→ EXERCISE PROMPT: Start at the line in the entries below that contains "LuGaAl2O6 (R3, rhombohedral), +2.4%", stop at the line that contains "SnGeSi2O8 (C2/m, monoclinic)", and output exactly the lines in that span, both ends included.

→ WORKING DATA:
►

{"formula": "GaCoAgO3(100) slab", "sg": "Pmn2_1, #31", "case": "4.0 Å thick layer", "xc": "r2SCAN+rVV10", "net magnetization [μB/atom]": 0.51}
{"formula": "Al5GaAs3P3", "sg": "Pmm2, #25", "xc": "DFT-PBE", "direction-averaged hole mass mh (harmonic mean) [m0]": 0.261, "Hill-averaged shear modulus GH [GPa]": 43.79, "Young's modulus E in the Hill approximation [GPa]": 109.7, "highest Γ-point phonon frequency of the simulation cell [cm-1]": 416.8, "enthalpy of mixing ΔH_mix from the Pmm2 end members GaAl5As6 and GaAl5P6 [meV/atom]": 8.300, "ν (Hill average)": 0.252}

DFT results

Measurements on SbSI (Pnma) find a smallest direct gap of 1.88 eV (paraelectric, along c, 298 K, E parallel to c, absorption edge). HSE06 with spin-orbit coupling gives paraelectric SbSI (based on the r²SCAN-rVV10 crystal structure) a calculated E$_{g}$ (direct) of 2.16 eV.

◄
►

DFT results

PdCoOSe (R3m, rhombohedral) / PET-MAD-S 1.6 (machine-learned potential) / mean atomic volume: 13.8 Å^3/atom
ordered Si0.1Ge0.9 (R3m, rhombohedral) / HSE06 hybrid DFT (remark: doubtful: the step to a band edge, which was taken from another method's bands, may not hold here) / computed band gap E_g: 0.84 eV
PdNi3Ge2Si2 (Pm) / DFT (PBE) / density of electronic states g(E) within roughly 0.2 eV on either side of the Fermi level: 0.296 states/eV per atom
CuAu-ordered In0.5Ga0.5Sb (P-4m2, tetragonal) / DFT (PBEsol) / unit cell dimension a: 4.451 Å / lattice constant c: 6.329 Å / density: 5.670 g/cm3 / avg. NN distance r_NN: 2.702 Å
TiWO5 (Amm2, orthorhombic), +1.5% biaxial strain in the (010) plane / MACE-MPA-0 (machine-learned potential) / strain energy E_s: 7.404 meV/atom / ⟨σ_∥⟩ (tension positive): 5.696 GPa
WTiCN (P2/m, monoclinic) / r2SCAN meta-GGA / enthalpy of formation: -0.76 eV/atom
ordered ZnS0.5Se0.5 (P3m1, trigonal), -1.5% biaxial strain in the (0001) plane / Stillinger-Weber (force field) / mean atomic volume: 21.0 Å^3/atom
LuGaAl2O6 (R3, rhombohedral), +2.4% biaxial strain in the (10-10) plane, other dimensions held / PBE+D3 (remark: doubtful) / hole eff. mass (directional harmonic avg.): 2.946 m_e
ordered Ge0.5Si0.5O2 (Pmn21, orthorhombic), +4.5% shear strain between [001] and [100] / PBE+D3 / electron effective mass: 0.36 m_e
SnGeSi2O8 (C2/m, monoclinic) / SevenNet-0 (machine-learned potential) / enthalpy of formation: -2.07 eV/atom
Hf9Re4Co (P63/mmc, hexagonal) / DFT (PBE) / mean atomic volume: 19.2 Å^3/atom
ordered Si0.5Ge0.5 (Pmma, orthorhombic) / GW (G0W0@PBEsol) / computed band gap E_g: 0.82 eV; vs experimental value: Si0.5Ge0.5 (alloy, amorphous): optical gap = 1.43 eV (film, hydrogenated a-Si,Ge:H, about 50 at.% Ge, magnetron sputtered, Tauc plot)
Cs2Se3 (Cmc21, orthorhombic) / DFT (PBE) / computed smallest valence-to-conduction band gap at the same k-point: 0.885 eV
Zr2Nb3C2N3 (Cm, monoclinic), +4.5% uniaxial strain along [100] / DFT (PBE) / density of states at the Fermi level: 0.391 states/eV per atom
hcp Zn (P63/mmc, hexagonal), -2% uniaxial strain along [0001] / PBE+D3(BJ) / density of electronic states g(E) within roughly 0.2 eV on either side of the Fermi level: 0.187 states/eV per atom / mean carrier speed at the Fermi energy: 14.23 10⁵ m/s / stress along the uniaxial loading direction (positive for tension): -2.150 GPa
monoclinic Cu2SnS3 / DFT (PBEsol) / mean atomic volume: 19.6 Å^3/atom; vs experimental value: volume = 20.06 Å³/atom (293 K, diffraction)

◄
►

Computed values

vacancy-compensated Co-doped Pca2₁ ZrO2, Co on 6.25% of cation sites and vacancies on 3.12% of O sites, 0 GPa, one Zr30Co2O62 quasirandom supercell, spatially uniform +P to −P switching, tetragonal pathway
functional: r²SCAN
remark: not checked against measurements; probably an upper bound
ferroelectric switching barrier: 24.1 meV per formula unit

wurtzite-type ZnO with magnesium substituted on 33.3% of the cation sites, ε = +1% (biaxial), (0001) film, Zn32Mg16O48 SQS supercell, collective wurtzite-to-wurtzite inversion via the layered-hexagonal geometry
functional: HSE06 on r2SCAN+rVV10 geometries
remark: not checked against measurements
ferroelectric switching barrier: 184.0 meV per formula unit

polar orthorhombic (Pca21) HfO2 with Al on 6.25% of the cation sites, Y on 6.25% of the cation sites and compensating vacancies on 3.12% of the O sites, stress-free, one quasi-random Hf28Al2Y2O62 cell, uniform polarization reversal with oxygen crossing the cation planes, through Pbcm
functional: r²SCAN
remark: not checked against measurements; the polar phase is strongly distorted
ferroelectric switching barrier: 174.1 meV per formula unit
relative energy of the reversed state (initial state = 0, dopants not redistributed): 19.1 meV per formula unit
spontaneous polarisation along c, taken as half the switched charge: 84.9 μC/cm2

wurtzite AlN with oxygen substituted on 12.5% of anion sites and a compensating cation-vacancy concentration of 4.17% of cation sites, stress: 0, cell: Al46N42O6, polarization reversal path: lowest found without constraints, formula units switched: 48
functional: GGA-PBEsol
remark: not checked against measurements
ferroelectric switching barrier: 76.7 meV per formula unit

◄

→ EXERCISE OUTPUT:
LuGaAl2O6 (R3, rhombohedral), +2.4% biaxial strain in the (10-10) plane, other dimensions held / PBE+D3 (remark: doubtful) / hole eff. mass (directional harmonic avg.): 2.946 m_e
ordered Ge0.5Si0.5O2 (Pmn21, orthorhombic), +4.5% shear strain between [001] and [100] / PBE+D3 / electron effective mass: 0.36 m_e
SnGeSi2O8 (C2/m, monoclinic) / SevenNet-0 (machine-learned potential) / enthalpy of formation: -2.07 eV/atom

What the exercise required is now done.